**Passage**
Improved Variational Bayes Gaussian Splatting

ImprovedVBGS is a faster implementation of VBGS training. Using sparse top-M CAVI responsibilities, a densification strategy and improved reassignment. On an NVIDIA 3070Ti a 200 frame training is completed in <1 minute which is a significant improvement (280x) over the baseline ~234 minutes on an NVIDIA A500 which would OOM on 8GB of VRAM. It is also a significant improvement on the follow up paper which reports ~61 minutes on the same hardware (code unavailable).

Current Lego static-reassignment run: 100k components, 200 frames, 2.7 min training, 21.42 dB validation PSNR.

Current TUM freiburg1_xyz 100k-component unified run, highest-PSNR validation prediction.

Install

Requirements: Python 3.11, CUDA GPU, JAX CUDA build.

cd src/vbgs
conda create -n improved-vbgs python=3.11 -y
conda activate improved-vbgs
bash install_deps.sh
pip install -e .[gpu]

External repositories belong under third_party/, not src/.

Outputs

Generated runs go under src/vbgs/output/. Do not write experiment outputs to src/vbgs/scripts/data/; output path validation rejects that layout. Run names are shortened automatically.

Blender Objects

Download NeRF Synthetic Blender data:

mkdir -p data/blender
wget http://cseweb.ucsd.edu/~viscomp/projects/LF/papers/ECCV20/nerf/nerf_synthetic.zip \
  -O data/blender/nerf_synthetic.zip
unzip data/blender/nerf_synthetic.zip -d data/blender

Convert Lego to the standard scene format:

python src/preprocess/preprocess.py blender \
  --input data/blender/lego \
  --output data/scenes/lego

Convert all Blender scenes:

for scene in chair drums ficus hotdog lego materials mic ship; do
  python src/preprocess/preprocess.py blender \
    --input "data/blender/${scene}" \
    --output "data/scenes/${scene}"

**Exercise goal**
List all eight Blender scenes that the loop in the text on Improved Variational Bayes Gaussian Splatting converts, in the order in which they appear.

**Given information**
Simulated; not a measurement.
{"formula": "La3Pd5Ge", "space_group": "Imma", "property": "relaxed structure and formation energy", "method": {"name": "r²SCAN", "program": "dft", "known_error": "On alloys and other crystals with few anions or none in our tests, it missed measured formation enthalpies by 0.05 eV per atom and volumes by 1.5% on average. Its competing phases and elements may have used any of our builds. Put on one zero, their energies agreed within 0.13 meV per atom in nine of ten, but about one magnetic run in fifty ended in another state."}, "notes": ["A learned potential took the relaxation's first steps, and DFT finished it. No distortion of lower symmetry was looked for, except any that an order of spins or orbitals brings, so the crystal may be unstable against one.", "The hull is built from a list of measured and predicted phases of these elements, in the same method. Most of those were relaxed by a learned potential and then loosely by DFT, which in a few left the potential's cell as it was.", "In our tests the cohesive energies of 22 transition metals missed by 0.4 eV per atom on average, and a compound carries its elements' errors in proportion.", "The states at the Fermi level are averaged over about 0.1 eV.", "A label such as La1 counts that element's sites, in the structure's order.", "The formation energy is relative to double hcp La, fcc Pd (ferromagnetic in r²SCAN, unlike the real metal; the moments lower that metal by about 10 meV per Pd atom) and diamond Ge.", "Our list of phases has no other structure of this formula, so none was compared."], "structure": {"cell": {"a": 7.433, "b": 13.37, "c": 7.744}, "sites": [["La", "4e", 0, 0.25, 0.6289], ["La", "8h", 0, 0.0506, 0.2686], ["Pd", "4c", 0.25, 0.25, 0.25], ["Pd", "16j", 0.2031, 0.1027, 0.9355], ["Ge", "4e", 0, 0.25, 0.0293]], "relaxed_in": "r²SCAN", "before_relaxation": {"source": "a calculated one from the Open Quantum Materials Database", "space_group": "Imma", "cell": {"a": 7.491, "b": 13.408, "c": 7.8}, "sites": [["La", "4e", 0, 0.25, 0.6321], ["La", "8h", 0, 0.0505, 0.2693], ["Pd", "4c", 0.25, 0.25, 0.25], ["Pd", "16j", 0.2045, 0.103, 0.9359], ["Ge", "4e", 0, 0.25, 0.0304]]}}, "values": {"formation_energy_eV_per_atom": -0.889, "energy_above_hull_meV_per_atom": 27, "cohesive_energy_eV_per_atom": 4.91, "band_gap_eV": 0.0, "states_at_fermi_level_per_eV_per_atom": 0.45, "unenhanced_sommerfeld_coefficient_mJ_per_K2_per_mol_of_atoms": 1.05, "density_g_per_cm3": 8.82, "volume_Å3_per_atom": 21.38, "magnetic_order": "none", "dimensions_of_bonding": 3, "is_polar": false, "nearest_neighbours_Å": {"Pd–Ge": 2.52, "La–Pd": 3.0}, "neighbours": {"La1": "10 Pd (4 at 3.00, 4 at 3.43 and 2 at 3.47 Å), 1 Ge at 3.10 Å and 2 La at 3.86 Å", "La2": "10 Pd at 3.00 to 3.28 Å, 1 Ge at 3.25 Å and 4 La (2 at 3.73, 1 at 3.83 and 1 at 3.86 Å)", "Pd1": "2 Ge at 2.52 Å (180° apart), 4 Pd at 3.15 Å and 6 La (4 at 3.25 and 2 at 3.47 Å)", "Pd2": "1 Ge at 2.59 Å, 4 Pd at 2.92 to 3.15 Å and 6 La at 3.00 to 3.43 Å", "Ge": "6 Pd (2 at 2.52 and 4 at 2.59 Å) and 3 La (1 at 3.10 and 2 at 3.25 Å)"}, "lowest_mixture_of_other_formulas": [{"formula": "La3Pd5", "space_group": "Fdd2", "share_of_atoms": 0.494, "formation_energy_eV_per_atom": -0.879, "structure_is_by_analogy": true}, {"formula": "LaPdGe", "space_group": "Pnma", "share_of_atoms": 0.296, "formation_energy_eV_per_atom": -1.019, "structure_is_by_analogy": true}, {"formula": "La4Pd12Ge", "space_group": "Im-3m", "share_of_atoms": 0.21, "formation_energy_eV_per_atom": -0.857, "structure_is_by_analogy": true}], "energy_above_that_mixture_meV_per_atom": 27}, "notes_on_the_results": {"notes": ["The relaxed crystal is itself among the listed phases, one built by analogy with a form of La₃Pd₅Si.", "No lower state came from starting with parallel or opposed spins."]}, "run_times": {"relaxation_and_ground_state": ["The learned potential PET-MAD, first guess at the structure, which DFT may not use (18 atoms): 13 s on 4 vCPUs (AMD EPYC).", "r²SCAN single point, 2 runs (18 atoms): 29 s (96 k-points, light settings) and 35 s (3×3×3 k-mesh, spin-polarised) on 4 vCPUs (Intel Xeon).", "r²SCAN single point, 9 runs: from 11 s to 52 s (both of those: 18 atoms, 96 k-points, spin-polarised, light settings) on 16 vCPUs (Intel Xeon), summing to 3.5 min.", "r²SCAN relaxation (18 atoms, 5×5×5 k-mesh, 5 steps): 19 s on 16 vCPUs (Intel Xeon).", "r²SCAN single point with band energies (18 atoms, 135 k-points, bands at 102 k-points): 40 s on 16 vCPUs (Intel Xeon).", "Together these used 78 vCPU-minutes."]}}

**Answer to this problem**
The eight scenes are chair, drums, ficus, hotdog, lego, materials, mic and ship.